My mom is the hardest working woman I know. She used to build helicopters but now works for Halliburton making oil sensors. She was in a Bud commercial during the “For all you do, this Bud’s for you!” advertising phase.
My mom built a helicopter for the NYPD and got a hat from it. My dad used the NYPD hat to try to get out of a traffic ticket. I was with him and acted as his interpreter. My dad told the truth to me, and I interpreted a lie to the cop which was better. We got off. We didn’t need the hat. Now I work for the attorney that represents the NYPD in their precedent-setting licensing efforts and confiscate unlicensed NYPD hats. Funny how things go full circle.

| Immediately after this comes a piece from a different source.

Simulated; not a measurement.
{"formula": "SrCuO2(O2)", "space_group": "P-1", "property": "refractive index and optical absorption", "method": {"name": "r²SCAN by independent particles, moved to HSE06's gap, without excitons, local fields, phonons or spin–orbit coupling", "program": "dft", "known_error": "We have no test on magnets, and in our tests on 54 other crystals with direct gaps over 1.2 eV, it missed the refractive index measured below the gap by 3% on average."}, "notes": ["The onsets share the error of HSE06's gap. We have no test on such magnets, and in our tests on 44 magnetic insulators of 3d metals HSE06 missed the measured gap by 0.7 eV on average.", "Coordinates of k are in the reciprocal axes of the conventional cell.", "The remaining notes are on the crystal's structure and ground state.", "r²SCAN can choose the wrong magnetic order, or give one to a crystal that really has none."], "caution": "Some of these results are doubtful; see the notes after them.", "values": {"refractive_index_at_long_wavelengths": 2.22, "electronic_permittivity": 4.94, "refractive_index_at_589_nm": 2.45, "refractive_index_at_589_nm_by_polarisation": {"at 44° from c": 2.15, "nearly perpendicular to the ac plane": 2.31, "at 42° from a": 2.85}, "birefringence_at_long_wavelengths": 0.554, "birefringence_at_589_nm": 0.697, "abbe_number": 5.3, "onset_of_direct_absorption_at_1_per_μm_eV": 2.84, "onset_above_band_gap_eV": 0.09, "onset_of_direct_absorption_at_10_per_μm_eV": 2.87, "direct_absorption_at_589_nm_per_μm": 0, "efficiency_of_an_ideal_solar_cell_0.5_μm_thick_by_direct_absorption_percent": 6.3}, "structure": {"cell": {"a": 4.476, "b": 5.661, "c": 6.469, "alpha": 76.23, "beta": 87.42, "gamma": 86}, "sites": [["Sr", "2i", 0.217, 0.0728, 0.2131], ["Cu", "2i", 0.1937, 0.3979, 0.655], ["O", "2i", 0.0692, 0.707, 0.5089], ["O", "2i", 0.269, 0.1007, 0.8158], ["O", "2i", 0.2882, 0.5942, 0.1216], ["O", "2i", 0.4896, 0.5389, 0.7782]], "relaxed_in": "r²SCAN", "starting_structure": "a calculated one from the Alexandria database"}, "ground_state": {"method": "r²SCAN", "program": "dft", "energy_above_hull_meV_per_atom": 91, "magnetic_order": "antiferromagnetic"}, "notes_on_the_results": {"notes": ["Every transition is moved up by 1.65 eV, which makes the least direct gap 2.84 eV, as in HSE06. The band gap in HSE06 is 2.75 eV, and without phonons nothing is absorbed between the two.", "The transition across r²SCAN's least direct gap, at a point near k = (−0.01, 0.23, 0.08), is weak: its Kane energy 2|p|²/m is 0.07 eV, as a mean over polarisations. No transition at that point up to 3.0 eV higher has a mean Kane energy of 1 eV. But absorption is strong just above that gap, so the transition across the least direct gap doesn't describe the edge.", "The polarisations' onsets lie close together: their spread, from where one reaches 1 per μm to where all do, is 0.02 eV.", "Up to 10 eV, the mean ε₂, smoothed, has 5 peaks, of which the lowest in energy and the most prominent are 10 at 3.7 eV, 3.1 at 5.4 eV, 1.7 at 6.3 eV and 2.9 at 7.9 eV.", "Sunlight (AM1.5G) offers 3.5 mA/cm² above the band gap of 2.75 eV, of which a film 500 nm thick on a mirror, with no reflection at its front, absorbs 2.8 by direct transitions. With only the radiative loss of a perfect absorber with that gap, a film's efficiency would be 6.3%. That is as uncertain as the absorption near the edge.", "The shift exceeds the gap that it corrects, so the strength of the absorption near the edge is uncertain. Where that absorption is strong, the index is uncertain too, even at long wavelengths. In a magnet one shift for all transitions is crude, and those within an ion's own shell, which colour many such crystals, are missing. Local fields, which are strong in a molecule or a molecular ion, would lower the index most along its bonds, and can halve the birefringence.", "The remaining notes are on the crystal's structure and ground state.", "Against the structure on which the magnetic orders were first compared, the lowest one's relaxation strains the crystal by up to 3.5% and shifts atoms by up to 0.12 Å.", "Where a spin is spread over several atoms, as here, the gap in r²SCAN was typically about half of HSE06's in our tests."]}, "run_times": {"this_property": ["HSE06 single point with band energies (12 atoms, 48 k-points, bands at 7 k-points, spin-polarised): 59 s on 16 vCPUs (AMD EPYC).", "r²SCAN single point with independent-particle optics, 2 runs (12 atoms, 240 k-points, spin-polarised): 62 s (1 k-point for the optics, 26 empty bands) and 4.9 min (46 empty bands) on 16 vCPUs (AMD EPYC).", "Together these used 1.9 vCPU-hours."]}}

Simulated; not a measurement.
{"formula": "Li3P7", "space_group": "P2_12_12_1", "property": "point defect", "of": {"defect": "S on P's site", "site": ["P", "4a", 0.0334, 0.9298, 0.2343]}, "method": {"name": "r²SCAN supercell at one k-point, searched from several starting structures in PBEsol, corrected for its size, and set against HSE06's band edges", "program": "VASP 6.6.1, with our DFT code for the band edges and the permittivity, and pydefect 0.10.1 for the correction"}, "notes": ["The remaining notes are on the crystal's structure and ground state.", "The gap in r²SCAN is typically 20 to 30% too narrow, by our tests."], "caution": "Some of these results are doubtful; see the notes after them.", "structure": {"cell": {"a": 7.625, "b": 9.831, "c": 10.536}, "sites": [["Li", "4a", 0.0703, 0.0255, 0.0147], ["Li", "4a", 0.0977, 0.801, 0.8093], ["Li", "4a", 0.1508, 0.6929, 0.3161], ["P", "4a", 0.0334, 0.9298, 0.2343], ["P", "4a", 0.0339, 0.9436, 0.566], ["P", "4a", 0.0945, 0.6334, 0.0048], ["P", "4a", 0.1265, 0.2816, 0.0046], ["P", "4a", 0.1366, 0.0483, 0.3882], ["P", "4a", 0.1841, 0.4287, 0.6178], ["P", "4a", 0.218, 0.3747, 0.1805]], "relaxed_in": "r²SCAN", "starting_structure": "a calculated one from the Materials Project"}, "values": {"host_band_gap_eV": 2.54, "stable_charges": [1, -1], "further_charges_may_be_stable": true, "transition_levels": [{"charges": "+1/-1", "above_valence_band_eV": 1.47, "below_conduction_band_eV": 1.07}], "formation_energy_with_fermi_level_at_valence_band_top_eV": {"+1": 0.9, "0": 2.41, "-1": 3.83}, "formation_energy_with_fermi_level_in_mid_gap_eV": 2.17, "growth_for_these_energies": {"favours_the_defect": "most", "chemical_potentials_from_elements_at_0_K_eV": {"S": -2.02, "P": -0.08}, "in_equilibrium_with": ["solid LiP₂ (structure by analogy)", "solid Li₃P₁₁ from OQMD", "solid Li₂S from the Materials Project"]}, "capture_of_a_carrier": {"charge_before": -1, "captures": "hole", "zero_phonon_line_eV": 1.42, "relaxation_energy_eV": 0.85, "mean_phonon_energy_meV": 18, "huang_rhys_factor": 48.2, "classical_barrier_to_nonradiative_capture_eV": 0.1, "emission_peak_if_radiative_eV": 0.57, "emission_width_at_300_K_eV": 0.5}}, "ground_state": {"method": "r²SCAN", "program": "our DFT code", "energy_above_hull_meV_per_atom": 3, "magnetic_order": "none"}, "notes_on_the_results": {"notes": ["Charges from +1 to −1 were calculated, in a supercell of 80 atoms whose images lie 12.4 Å apart. There, at one mean-value k-point, away from Γ, VASP relaxed 14 defect structures with PBEsol, and then, with r²SCAN, the best at each charge that the defect held. A relaxation stops, often at its first step in the second functional, once it is predicted to gain under 4 meV more in the first or 8 meV in the second, and that gain is counted. One that runs out of steps may have up to 50 meV left. The size correction (after Kumagai and Oba) uses a static permittivity of 9.1 to 10.4 by axis. Of three sites it is on the one that is lowest at a charge of +1, by 0.69 and 1.04 eV in PBEsol. Its other charges were started only there, and on another site its levels may differ. Of the seven sites that P has, only three were calculated.", "Aligned by the mean electrostatic potential, HSE06's valence-band top lies 0.27 eV below r²SCAN's, and its conduction-band bottom 0.18 eV above r²SCAN's, whose gap is 2.08 eV with the supercell's settings. Unless it is said below, a deep level stays put while those edges move, so its depth changes by that edge's shift.", "The level (+1/−1) takes more than one electron at once, but there the charge 0 lies 0.04 eV higher, so near that a negative U isn't shown.", "At a charge of +1, it has 2 P at 2.11 to 2.19 Å and 1 Li at 2.57 Å, where P had 2 P at 2.15 to 2.18 Å and 1 Li at 2.51 Å. At a charge of −1, it has 1 P at 2.13 Å and 3 Li at 2.49 to 2.53 Å, where P had 2 P at 2.15 to 2.18 Å and 2 Li at 2.51 to 2.64 Å (of which 1 P is now 3.44 Å away), and lies 1.3 Å off the site.", "These energies put the crystal 3 meV per atom above its competing phases of other formulas, which is within the functional's error, so it is taken as level with them, which narrows the chemical potentials' range or fixes them.", "At a charge of −1 the defect can capture a hole from the valence-band top, which frees 1.42 eV. The atoms then move, by 10.8 amu^½ Å in mass-weighted distance, and give 0.85 eV to phonons, so the emission peaks at 0.57 eV. Of that relaxation, 0.10 eV is the correction for the cell's size, mostly for the ions' polarisation beyond it. The motion and its forces are only those within the cell. By the forces that set off that motion, the phonons' mean energy is 18 meV, and so the Huang–Rhys factor is 48. That makes the band 0.29 eV wide at half its height in the cold, and 0.50 eV at 300 K. The two states' parabolas cross 0.10 eV up, which is the classical barrier to capture without light. Any error in HSE06's gap passes into these energies. This capture is at the level (0/−1), 1.42 eV above the valence-band top and 1.11 eV below the conduction-band bottom. That isn't among the levels above, since the state at a charge of 0 misses being stable by 0.04 eV where it comes nearest. In that state, with one unpaired electron and 77% of the atoms' spin on one P and one S, it has 1 P at 2.13 Å and 2 Li at 2.44 Å, where P had 2 P at 2.15 to 2.18 Å and 2 Li at 2.51 to 2.64 Å (of which 1 P is now 2.63 Å away), and lies 0.4 Å off the site. Stiff modes rule the phonons' mean energy, so the Huang–Rhys factor is a lower bound. In our tests in GaN, this method's emission peaks were 0.15 to 0.9 eV too low.", "Only the nearest neighbours are listed, so longer bonds may be left out. HSE06 often makes so wide a gap too narrow, by a few tenths of an eV or, in the widest, by over 2 eV, so levels may lie further from one edge or both than is given, and one just inside the true gap may be missed. The edges' error also passes into the formation energies of charged states, and of those with a shallow or localised carrier."], "on_the_method": {"known_error": "Twenty donors' levels were 0.15 eV from measured ones on average, but the seven deeper than 0.1 eV were 0.4 off and the worst 1.4; formation energies were 0.5 eV off for Schottky and Frenkel pairs, nearly all in halides, and a like calculation of neutral oxygen vacancies was 0.8 eV off."}}, "run_times": {"this_property": ["Our DFT code, r²SCAN single point (40 atoms, 3×3×3 k-mesh): 8 s on 16 vCPUs (AMD EPYC).", "Our DFT code, HSE06 single point with band energies (40 atoms, 3×3×3 k-mesh, bands at 3 k-points): 4.7 min on 32 vCPUs (AMD EPYC).", "Our DFT code, r²SCAN single point with band energies (40 atoms, 36 k-points, bands at 4 k-points): 13 s on 16 vCPUs (AMD EPYC).", "Our DFT code, r²SCAN DFPT Γ-point phonons, permittivity and Born charges with their ground state (40 atoms, 24 k-points, further k-points of its own for the field's response): 3.8 min on 16 vCPUs (AMD EPYC).", "pydefect, finite-size charge corrections, 14 runs: 2 to 3 s each on 4 vCPUs (AMD EPYC), summing to 30 s.", "Its runs, timed or not, include those on the perfect crystal, and any on an element, but not those behind its hull of competing phases."]}}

My mom can embarrass me, hate me, like me, anger me, comfort me and love me like no other and today is her birthday. I called her on her cell phone and she’s at the beach again.
I don’t miss that beach, but I miss that beach with her when she’d make homemade sour cream and onion dip, and I’d get scolded by George for double dipping the Ruffles.
When we would finally get back to our trailer in the woods, we’d smell like the ocean for days. Tiny grains of the beach would find their way into my bed and scratch my sunburnt skin as I slept. I would always get too much sun so my mom would rub me down with vinegar to take the chills and blisters away.
We’d talk about our trip. About how my uncle got stung by a jelly fish. About how we got a flat tire on our ’66 Chevy pick up truck. About how my Flintstones flip-flop fell through a rotted slat while riding in the back of that Chevy. About how my dad stopped the truck then and there to run across four lanes of highway traffic to rescue that flip-flop for me because he loved me that much.
What a dumbass.
Seriously. It’s a flip-flop; I’m not worth it, I promise you.
P.S. In the previous entry, I did not mean to imply that toenail clippings have no value. Paquita, for instance, goes wild for toenail clippings. I, however, do not care for them.